The Washington Times - January 30, 2009, 06:44PM

Arrived at Comcast Center early today —- early enough to see Eric Hayes hauling three basketballs out to do plenty of extra shooting more than an hour before practice started.

The thing about the stoic Hayes is you never can really tell when something is wrong. He probably would have done the same thing with the same placid expression if he was playing well.


But, as of late, he is not. Over the last seven games, he’s averaging 7.1 points while shooting 29.5 percent. Since he’s a shooting guard, well, that isn’t very good.

For a team that’s cracked the 70-point plateau once in regulation in six league games, that has to be a source of worry for most people. And Maryland coach Gary Williams certainly falls into that category.

“I’m concerned, but I’m really rooting for Eric because he’s played a lot of good basketball here and is going to play a lot in the future,” Williams said. “It’s just getting through this period. It’s a shame because the last game against Boston College, I saw three —- you coach a long time, you look at it from the bench and you see a guy shoot the ball and it looks like it’s going in. They just rattled, three 3s I think they were. They were all good shots, and they were all taken out of the offense. He was in good rhythm when he took them. They didn’t go in.”

At some stage, though, they probably have to go in. And for the Terps, that time probably needs to be soon.

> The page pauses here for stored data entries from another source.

Relaxed structures: Ag3SiTe4

In Ag3SiTe4, one Si atom in 5 was replaced by Al, Ga or As. All runs used one cell of 40 atoms, in which the atoms and the lattice relaxed.

Ag3SiTe4 (I-42m), relaxed in HSE06:
{"group": "I-42m", "cell": {"a": 6.233, "c": 12.64}, "sites": [["Ag", "2a", 0, 0, 0], ["Ag", "4d", 0, 0.5, 0.25], ["Si", "2b", 0, 0, 0.5], ["Te", "8i", 0.2319, 0.2319, 0.3822]]}

Al substituting for Si in Ag3SiTe4 (I-42m), 1 in 5, relaxed in r2SCAN:
{"group": "I-4", "cell": {"a": 13.955, "c": 12.572}, "sites": [["Ag", "2a", 0, 0, 0], ["Ag", "2c", 0, 0.5, 0.25], ["Ag", "2d", 0, 0.5, 0.75], ["Ag", "8g", 0.0986, 0.7982, 0.751], ["Ag", "8g", 0.0989, 0.3013, 0.5018], ["Ag", "8g", 0.1022, 0.7994, 0.2468], ["Al", "2b", 0, 0, 0.5], ["Si", "8g", 0.1016, 0.3001, 0.0017], ["Te", "8g", 0.0377, 0.6526, 0.8831], ["Te", "8g", 0.0491, 0.1444, 0.6224], ["Te", "8g", 0.0539, 0.1601, 0.1194], ["Te", "8g", 0.0596, 0.648, 0.38], ["Te", "8g", 0.2424, 0.2555, 0.8834]]}

Al substituting for Si in Ag3SiTe4 (I-42m), 1 in 5, relaxed in PBEsol:
{"group": "I-4", "cell": {"a": 13.754, "c": 12.479}, "sites": [["Ag", "2a", 0, 0, 0], ["Ag", "2c", 0, 0.5, 0.25], ["Ag", "2d", 0, 0.5, 0.75], ["Ag", "8g", 0.0988, 0.7982, 0.7515], ["Ag", "8g", 0.0989, 0.3013, 0.5013], ["Ag", "8g", 0.1021, 0.7991, 0.2468], ["Al", "2b", 0, 0, 0.5], ["Si", "8g", 0.1016, 0.3, 0.0015], ["Te", "8g", 0.0399, 0.6518, 0.8818], ["Te", "8g", 0.0496, 0.1462, 0.6237], ["Te", "8g", 0.053, 0.1579, 0.1205], ["Te", "8g", 0.0577, 0.6485, 0.3787], ["Te", "8g", 0.2445, 0.2549, 0.8819]]}

Al substituting for Si in Ag3SiTe4 (I-42m), 1 in 5, relaxed in HSE06:
{"group": "I-4", "cell": {"a": 13.939, "c": 12.665}, "sites": [["Ag", "2a", 0, 0, 0], ["Ag", "2c", 0, 0.5, 0.25], ["Ag", "2d", 0, 0.5, 0.75], ["Ag", "8g", 0.0981, 0.7983, 0.751], ["Ag", "8g", 0.0995, 0.3015, 0.5021], ["Ag", "8g", 0.1024, 0.7988, 0.2467], ["Al", "2b", 0, 0, 0.5], ["Si", "8g", 0.1016, 0.3003, 0.0019], ["Te", "8g", 0.0367, 0.653, 0.8838], ["Te", "8g", 0.0495, 0.144, 0.6217], ["Te", "8g", 0.0541, 0.1611, 0.1185], ["Te", "8g", 0.0599, 0.6478, 0.3812], ["Te", "8g", 0.2416, 0.2564, 0.8843]]}

Ga substituting for Si in Ag3SiTe4 (I-42m), 1 in 5, relaxed in r2SCAN:
{"group": "I-4", "cell": {"a": 13.956, "c": 12.562}, "sites": [["Ag", "2a", 0, 0, 0], ["Ag", "2c", 0, 0.5, 0.25], ["Ag", "2d", 0, 0.5, 0.75], ["Ag", "8g", 0.0984, 0.7987, 0.7507], ["Ag", "8g", 0.0992, 0.3011, 0.5022], ["Ag", "8g", 0.102, 0.7989, 0.2471], ["Ga", "2b", 0, 0, 0.5], ["Si", "8g", 0.1015, 0.3002, 0.0014], ["Te", "8g", 0.0378, 0.6529, 0.8826], ["Te", "8g", 0.0495, 0.1445, 0.6228], ["Te", "8g", 0.0538, 0.1603, 0.1192], ["Te", "8g", 0.0593, 0.6479, 0.3805], ["Te", "8g", 0.2424, 0.2555, 0.8832]]}

Ga substituting for Si in Ag3SiTe4 (I-42m), 1 in 5, relaxed in PBEsol:
{"group": "I-4", "cell": {"a": 13.757, "c": 12.467}, "sites": [["Ag", "2a", 0, 0, 0], ["Ag", "2c", 0, 0.5, 0.25], ["Ag", "2d", 0, 0.5, 0.75], ["Ag", "8g", 0.0986, 0.7987, 0.7512], ["Ag", "8g", 0.0992, 0.3012, 0.5018], ["Ag", "8g", 0.102, 0.7987, 0.247], ["Ga", "2b", 0, 0, 0.5], ["Si", "8g", 0.1014, 0.3001, 0.0013], ["Te", "8g", 0.04, 0.6521, 0.8814], ["Te", "8g", 0.05, 0.1461, 0.6239], ["Te", "8g", 0.0529, 0.1581, 0.1205], ["Te", "8g", 0.0574, 0.6484, 0.3791], ["Te", "8g", 0.2444, 0.255, 0.8817]]}

Ga substituting for Si in Ag3SiTe4 (I-42m), 1 in 5, relaxed in HSE06:
{"group": "I-4", "cell": {"a": 13.945, "c": 12.65}, "sites": [["Ag", "2a", 0, 0, 0], ["Ag", "2c", 0, 0.5, 0.25], ["Ag", "2d", 0, 0.5, 0.75], ["Ag", "8g", 0.0982, 0.7988, 0.7507], ["Ag", "8g", 0.0998, 0.3014, 0.5024], ["Ag", "8g", 0.102, 0.7982, 0.247], ["Ga", "2b", 0, 0, 0.5], ["Si", "8g", 0.1014, 0.3003, 0.0016], ["Te", "8g", 0.0368, 0.6533, 0.8832], ["Te", "8g", 0.0499, 0.1443, 0.6223], ["Te", "8g", 0.054, 0.1613, 0.1184], ["Te", "8g", 0.0596, 0.6477, 0.3818], ["Te", "8g", 0.2415, 0.2563, 0.884]]}

As substituting for Si in Ag3SiTe4 (I-42m), 1 in 5, relaxed in r2SCAN:
{"group": "I-4", "cell": {"a": 13.997, "c": 12.546}, "sites": [["Ag", "2a", 0, 0, 0], ["Ag", "2c", 0, 0.5, 0.25], ["Ag", "2d", 0, 0.5, 0.75], ["Ag", "8g", 0.0988, 0.7964, 0.2469], ["Ag", "8g", 0.1003, 0.8006, 0.752], ["Ag", "8g", 0.1009, 0.3006, 0.5018], ["As", "2b", 0, 0, 0.5], ["Si", "8g", 0.101, 0.3012, 0.9993], ["Te", "8g", 0.0388, 0.6533, 0.8804], ["Te", "8g", 0.0498, 0.1435, 0.6255], ["Te", "8g", 0.0539, 0.1613, 0.1165], ["Te", "8g", 0.0588, 0.6463, 0.3823], ["Te", "8g", 0.2408, 0.2545, 0.8808]]}

As substituting for Si in Ag3SiTe4 (I-42m), 1 in 5, relaxed in PBEsol:
{"group": "I-4", "cell": {"a": 13.782, "c": 12.472}, "sites": [["Ag", "2a", 0, 0, 0], ["Ag", "2c", 0, 0.5, 0.25], ["Ag", "2d", 0, 0.5, 0.75], ["Ag", "8g", 0.0991, 0.7963, 0.2466], ["Ag", "8g", 0.1001, 0.8006, 0.7522], ["Ag", "8g", 0.1008, 0.3003, 0.5021], ["As", "2b", 0, 0, 0.5], ["Si", "8g", 0.1011, 0.3014, 0.9996], ["Te", "8g", 0.0408, 0.6525, 0.8794], ["Te", "8g", 0.0508, 0.146, 0.6273], ["Te", "8g", 0.0531, 0.1593, 0.1178], ["Te", "8g", 0.0565, 0.6472, 0.3808], ["Te", "8g", 0.243, 0.2543, 0.8799]]}

As substituting for Si in Ag3SiTe4 (I-42m), 1 in 5, relaxed in HSE06:
{"group": "I-4", "cell": {"a": 14.0, "c": 12.607}, "sites": [["Ag", "2a", 0, 0, 0], ["Ag", "2c", 0, 0.5, 0.25], ["Ag", "2d", 0, 0.5, 0.75], ["Ag", "8g", 0.0976, 0.7967, 0.2477], ["Ag", "8g", 0.1013, 0.301, 0.5009], ["Ag", "8g", 0.1013, 0.8005, 0.7518], ["As", "2b", 0, 0, 0.5], ["Si", "8g", 0.101, 0.3011, 0.9988], ["Te", "8g", 0.0381, 0.6538, 0.881], ["Te", "8g", 0.0487, 0.1419, 0.6235], ["Te", "8g", 0.0544, 0.162, 0.1154], ["Te", "8g", 0.0599, 0.6458, 0.3832], ["Te", "8g", 0.2394, 0.2537, 0.881]]}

Maybe even tomorrow night’s game against Miami.

“I think it’s one of those cases where if you can make a couple in a row, I think he’ll be fine,” Williams said. “You look at the video and things like that, there’s nothing wrong with his stroke. It’s just that the ball’s got to go in, and hopefully that will happen tomorrow night.”

Williams said he’s met with Hayes several times to talk things over and has offered support. But words of encouragement can only do so much good, since it is Hayes who has made only 18 of 61 shots since Jan. 6.

“Easy for me, I’m not the guy shooting the ball,” Williams said. “Coaches always have the right things to tell players to get out of a slump. The only thing is, the coach isn’t in a slump. it’s the player. The mental part of that is really tough on anybody in any sport. A batter goes into a slump, he gets a fastball down the middle and he fouls it off and he’s been putting that pitch out of the park the whole life. It just happens. Eric’s been a great scorer his whole life. In high school, he scored a ton of points. Hopefully, he can get it back.”